[SCCC] ARRL Sweepstakes CW - W6UE Multi-Op HP

Michael Tope W4EF at dellroy.com
Thu Nov 6 21:54:49 EST 2003


ARRL Sweepstakes Contest, CW

Call: W6UE
Operator(s): KA6SAR, N6AN, W4EF
Station: W6UE

Class: Multi-Op HP
QTH: LAX
Operating Time (hrs): 23:30
Radios: SO2R

Summary:
 Band  QSOs
------------
  160:    0
   80:   76
   40:  239
   20:  341
   15:  377
   10:  245
------------
Total: 1278  Sections = 80  Total Score = 203,680

Club: Southern California Contest Club

Comments:

After a two-year hiatus from any kind of serious CW SS effort, I decided at
the last minute that I would try putting a multi-operator effort together at
W6UE. Aside from a flaky monitor circuit in the club's TS-950SDX and a dead
packet TNC, everything at the station was working for a change and I had
just installed a third PC at the club which would provide us with a telnet
connection to the packet cluster in place of our broken over-the-air packet
setup. All in all it seemed like a good time to give it a go. On the Monday
before the contest, I put out a call to the usual suspects to see if anyone
was available. Mike, KA6SAR fresh from 20-meter duty at NQ4I in the CQ
Worldwide Phone contest replied that he was going to be in town and was
interested in doing something. David, N6AN/XE1NTT who was just back from
6D9X also expressed interest, but said he would only have limited
availability due to family commitments. With David and Mike's uncertain
schedules, it wasn't clear that we would have 2 operators present at all
times. I had spent quite a bit of time upgrading the station so it could be
rapidly reconfigured from a two operating position multi-single
configuration into an SO2R configuration, so I figured I could run SO2R to
pick up the slack during those times when we didn't have a second operator
around.

The weekend before during CQ Worldwide Phone, I had installed DXtelnet on
our spare PC and test driven the Trlog multiport network on our two
operating positions, so it looked like we had the logging hardware/software
handled. On the Thursday before the contest, I made a late afternoon run to
Radio Shack and cleaned them out of audio adapters and Y-cables which we
were running low on (its amazing how a contest station can suck up seemingly
hundred of dollars worth of audio cables and adapters). My plan was to get
everything setup that night, so that I could sleep in on Saturday morning
thereby avoiding the usual 11th hour pre-contest frenzied panic. "Best laid
plans of mice and men" - by 3 am on Friday I was still screwing around with
the computers (I had become obsessed with trying to get K6STI's "FONT" to
run on an uncooperative IBM Aptiva) and my head was starting to bob, so I
made the command decision to take Friday off of work, so I could get things
right. Friday morning I made the second of what was to ultimately be 4
pre-contest trips to Radio Shack so that I could pick-up even more audio
adapters and exchange a 3 speaker selector switch for a 3 audio source
selector (which is what I thought I had purchased the first time around). I
arrived at the station later that afternoon and started wiring.

────

What the task requires: Decide whether each of these statements agrees with the W6UE Sweepstakes report above, replying yes or no and quoting the exact words that settle it. 1. The writer's break from serious CW SS efforts had lasted three years. 2. The pre-contest trips to Radio Shack came to four in the end. 3. David said that his availability would be limited.

Data extract:
────

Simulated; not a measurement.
{"formula": "Sr5Ge3", "space_group": "I4/mcm", "property": "Seebeck coefficient against doping and temperature", "of": {"carriers": "electrons"}, "method": {"name": "Boltzmann equation at a constant relaxation time, on r²SCAN's bands with spin–orbit coupling", "program": "The DFT code and BoltzTraP2 26.3.1", "known_error": "In our tests on six undoped semimetals at 300 K, it had the wrong sign in four, and missed the measured coefficients by 9 to 177 μV/K. In later tests with the DFT code on ScAs and WSi₂, whose bands overlap by over 1 eV, it had the right signs, and missed their small coefficients by up to 7 μV/K. Our only test on a doped crystal whose bands overlap by over 0.1 eV in r²SCAN was Cu₃SbSe₄, which is really a semiconductor, and there it missed measured coefficients by up to 340 μV/K."}, "notes": ["BoltzTraP2 interpolated the bands from 408 k-points that symmetry leaves distinct, and misses further points near the edges by about 1 meV.", "Each mass is that of one parabolic band with as many electrons and the same conductivity or Seebeck coefficient. Those are of the electrons alone, and count the undoped crystal's own among them.", "The values without an axis are for grains of all orientations side by side.", "While one sign of carrier conducts, the coefficient depends on how the relaxation time changes with energy, and not on its length. The second set of values has scattering in proportion to the density of states, which in doped crystals missed measurements by more, nearly always falling short, and sometimes had the wrong sign. Among undoped semimetals it had the measured sign in CoSi, NbP, NbAs, TaAs and ScAs, but on r²SCAN's bands not in Fe₂VAl.", "Doping only moves the Fermi level in the static crystal's bands, which is crude at 10²¹ per cm³. Phonon drag and polarons are left out, and whether the crystal can be so doped or so heated isn't calculated."], "caution": "Some of these results are doubtful; see the notes after them.", "values": {"net_doping_per_cm3": [1e+18, 1e+19, 1e+20, 1e+21], "seebeck_coefficient_microvolt_per_K": {"300 K": [17, 17, 14, -28], "600 K": [7, 7, 3, -40], "900 K": [-10, -10, -13, -43]}, "seebeck_coefficient_with_scattering_by_density_of_states_microvolt_per_K": {"300 K": [-1, -2, -13, -22], "600 K": [-34, -35, -39, -38], "900 K": [-54, -54, -54, -42]}, "seebeck_coefficient_by_axis_microvolt_per_K": {"a": {"300 K": [21, 21, 18, -27], "600 K": [12, 12, 8, -38], "900 K": [-6, -7, -10, -39]}, "c": {"300 K": [-21, -21, -24, -32], "600 K": [-33, -33, -39, -56], "900 K": [-34, -35, -41, -69]}}, "conductivity_over_relaxation_time_1e18_per_ohm_m_s": {"300 K": [27, 27, 26, 35], "600 K": [29, 29, 29, 37], "900 K": [32, 32, 32, 39]}, "conductivity_over_relaxation_time_by_axis_1e18_per_ohm_m_s": {"a": {"300 K": [36, 36, 35, 45], "600 K": [39, 39, 39, 47], "900 K": [43, 43, 43, 51]}, "c": {"300 K": [7.5, 7.6, 7.8, 15], "600 K": [9.0, 9.0, 9.3, 16], "900 K": [11, 12, 12, 17]}}, "undoped_seebeck_coefficient_microvolt_per_K": {"300 K": 17, "600 K": 7, "900 K": -10}, "undoped_seebeck_coefficient_with_scattering_by_density_of_states_microvolt_per_K": {"300 K": -1, "600 K": -34, "900 K": -54}, "undoped_seebeck_coefficient_by_axis_microvolt_per_K": {"a": {"300 K": 21, "600 K": 12, "900 K": -6}, "c": {"300 K": -21, "600 K": -33, "900 K": -34}}, "undoped_conductivity_over_relaxation_time_1e18_per_ohm_m_s": {"300 K": 27, "600 K": 29, "900 K": 32}, "undoped_conductivity_over_relaxation_time_by_axis_1e18_per_ohm_m_s": {"a": {"300 K": 36, "600 K": 39, "900 K": 43}, "c": {"300 K": 7.5, "600 K": 9.0, "900 K": 11}}, "undoped_carriers_of_each_sign_per_cm3": {"300 K": 3e+20, "600 K": 3.9e+20, "900 K": 5.3e+20}, "fermi_level_above_the_conduction_band_bottom_eV": {"300 K": [0.2, 0.2, 0.21, 0.36], "600 K": [0.21, 0.21, 0.22, 0.36], "900 K": [0.23, 0.23, 0.24, 0.37]}, "conductivity_mass_in_electron_masses": {"300 K": [0.62, 0.62, 0.64, 0.8], "600 K": [0.68, 0.68, 0.69, 0.82], "900 K": [0.75, 0.75, 0.76, 0.87]}, "seebeck_mass_in_electron_masses": {"300 K": [0.93, 0.93, 0.96, 0.98], "600 K": [0.92, 0.92, 0.93, 0.95], "900 K": [0.91, 0.92, 0.92, 0.89]}, "highest_power_factor_over_relaxation_time_1e10_W_per_m_K2_s": {"300 K": 2.7, "600 K": 6.0, "900 K": 7.4}, "doping_at_that_power_factor_per_cm3": {"300 K": 1e+21, "600 K": 1e+21, "900 K": 1e+21}, "seebeck_coefficient_at_that_power_factor_microvolt_per_K": {"300 K": -28, "600 K": -40, "900 K": -43}, "overlap_of_these_bands_eV": 0.27}, "structure": {"cell": {"a": 8.159, "c": 15.805}, "sites": [["Sr", "4c", 0, 0, 0], ["Sr", "16l", 0.1797, 0.6797, 0.1393], ["Ge", "4a", 0, 0, 0.25], ["Ge", "8h", 0.387, 0.887, 0]], "relaxed_in": "r²SCAN", "starting_structure": "a measured one from the Crystallography Open Database"}, "ground_state": {"method": "r²SCAN", "program": "dft", "energy_above_hull_meV_per_atom": 7, "magnetic_order": "none"}, "notes_on_the_results": {"notes": ["The undoped crystal's own electrons and holes change the coefficient by 10 μV/K or more up to 10²⁰ per cm³ at 300 K, up to 10²¹ at 600 K and up to 10²¹ at 900 K, and the second set's often at heavier doping and lower temperature too. Those values, of which some even have their sign reversed, hang on the overlap, and on giving electrons and holes the same relaxation time. r²SCAN can close a real gap. HSE06 gives these bands no gap.", "The bands have an overlap of 0.27 eV, against an overlap of 0.28 eV without spin–orbit coupling. A narrow gap or an overlap can change much with the method, and these results with it.", "Within 0.3 eV of their bottom, the conduction bands have minima at a point near k = (0, 0, 0.17) (2 valleys) and at the zone-boundary point k = (0, 0, 1) (one valley, 0.12 eV higher). Here k is in the reciprocal axes of the conventional cell. Valleys with a barrier of under 15 meV between them count as one.", "If the real crystal has a gap, even HSE06 may leave it too narrow or closed, since the structure was relaxed without one, which can move the bonds that set it.", "The undoped values hang on the overlap, and the coefficient above all on the assumption that electrons and holes have the same relaxation time. At 300 and 600 K the two sets disagree even in its sign, so the bands alone don't settle it.", "The highest power factor is sought among the dopings of 10¹⁷ to 10²¹ per cm³ that give the coefficient the carriers' own sign, and leave the Fermi level within 0.5 eV of the overlap. At 300, 600 and 900 K it is still rising at one of those limits. At 300, 600 and 900 K its coefficient is under 100 μV/K in size, so the carriers' own conduction of heat would leave a poor thermoelectric."]}, "run_times": {"this_property": ["r²SCAN+SOC single point with band energies, 5 runs (16 atoms, 5×5×5 k-mesh): from 32 s (bands at 12 k-points) to 2.7 min (bands at 129 k-points) on 16 vCPUs (AMD EPYC), summing to 8.6 min.", "BoltzTraP2, band interpolation and Boltzmann transport (16 atoms, 16 bands, 408 irreducible k-points): 6 s on 4 vCPUs (AMD EPYC).", "BoltzTraP2, band interpolation and search for valleys (16 atoms, 16 bands, 408 irreducible k-points): 5 s on 4 vCPUs (AMD EPYC).", "Together these used 2.3 vCPU-hours."]}}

────

Response below:
1. No: "After a two-year hiatus from any kind of serious CW SS effort".
2. Yes: "what was to ultimately be 4 pre-contest trips to Radio Shack".
3. Yes: "said he would only have limited availability due to family commitments".